How You Become Eligible for Retirement Benefits
The key requirement to becoming eligible for Social Security retirement benefits is that you pay into the system. This is done most commonly through payroll and/or self-employment taxes. Not paying into Social Security is uncommon, but examples of workers who are generally not covered by the program include:
- U.S. government employees covered by the Civil Service Retirement System
- Railroad employees covered by the Railroad Retirement Board
- Some state, county, and municipal employees are covered by a state-funded pension instead of Social Security
- Clergy members who have opted out of the program
To qualify for Social Security retirement benefits a person must earn 40 work credits, which usually amounts to ten years of work history. In 2021, you’ll receive one Social Security credit for every calendar quarter in which you earn at least $1,470. This means that you effectively only need to earn $5,880 annually for a decade to earn the required number of credits that will make you eligible to receive a benefit.

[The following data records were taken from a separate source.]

First-principles data

Calculations on Cu4Ge2SeSTe4 (Cm) with PET-OMAD-S (machine-learned potential) yield a volume per atom of 24 Å³/atom.

With PBEsol, we obtain for Ba2Se3 (Cmc21) (remark: doubtful) a direction-averaged optical dielectric constant of 9.764 and a directionally averaged long-wavelength refractive index of 3.125.

Calculations on Na2CuSnCl6 (R3) with r²SCAN yield a density of states N(E) averaged over approximately E_F ± 0.2 eV of 0.203 states/eV per atom.

Calculations on CaAl2O4 (P21/m) with MACE-MPA-0 (machine-learned potential) yield a volume per atom of 11 Å³/atom. In experiments on CaAl2O4 (P21/c), the volume is 12.73 Å³/atom (diffraction).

Task: estimate the rev-vdW-DF2 result for solid Sc(C5HMe4)2(BH4) (C5HMe4 has SMILES Cc1c(C)c(C)[cH-]c1C) (crystalline molecular solid, P21/c symmetry, primitive-cell Z = 4).
Answer: mean distance between bonded scandium and carbon atoms 2.462 angstrom, mean distance between bonded scandium and boron atoms 2.539 angstrom, shortest intermolecular C···H distance 2.54 angstrom, shortest intermolecular d(H···H) 2.20 angstrom and shortest intermolecular B···H distance 2.96 angstrom

Task: estimate the rev-vdW-DF2 result for solid Sc(C8H16B)(C5HMe4)2 (C8H16B has SMILES [BH2-]1C2CCCC1CCC2, C5HMe4 has SMILES Cc1c(C)c(C)[cH-]c1C) (molecular crystal, space group P-1, 4 formula units per primitive cell, an ordered model of a disordered crystal).
Answer: mean distance between bonded scandium and carbon atoms 2.471 angstrom, mean distance between bonded scandium and boron atoms 2.577 angstrom, shortest intermolecular C···H distance 2.53 angstrom, shortest intermolecular d(H···H) 2.07 angstrom and shortest intermolecular d(C···C) 3.39 angstrom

How Your Retirement Benefit Is Calculated
The Social Security Administration factors in your highest 35 years of earnings and ranks those earnings from greatest to least over your lifetime. Unlike some private pensions that calculate benefits based on the three highest consecutive years of earnings, Social Security factors in much more of your work history and the sequence of your earnings does not matter. If you have fewer than 35 years of earnings history, some of the years counted when calculating your benefit will be $0. If you have more than 35 years of earnings history, the lesser earnings will drop off and be replaced with those that are higher, which will increase your benefit.
You can sign up to receive statements annually from the Social Security Administration, which includes an estimate of your retirement benefit. The estimate shown in the statement assumes your current income will continue until retirement. The accuracy of the estimate is much better after you reach age 60. If you are younger, your income changes, you have a period of time where you don’t pay into the system, or you are planning to retire early, the estimate will not be as accurate. Navigating variables such as these is one of the primary benefits of retirement planning.
When You Can Start Collecting Retirement Benefits
The earliest you can collect your Social Security retirement benefit is age 62 and you can delay up to age 70. When discussing your benefit, the term Full Retirement Age (FRA) is an often-used term. FRA is the age when you become eligible to collect your “full” retirement benefit, which is the unreduced amount your work history makes you eligible to receive. For everyone born after 1960, FRA is 67. If you were born between 1954 and 1960, FRA rises by two months for each year after 1954. The age you begin collecting your benefit is the other primary factor that impacts how much you receive.
Collecting Retirement Benefits Before Full Retirement Age
Collecting benefits before FRA permanently reduces your retirement benefit for life, but a lesser-known consequence is that it may also affect Social Security survivors’ benefits when you pass away too. The reduction calculation is somewhat confusing (5/9ths of 1% for the first 36 months then 5/12ths of 1% for each additional month prior to FRA). This works out to be approximately 0.50% per month, which is equivalent to 6% per year.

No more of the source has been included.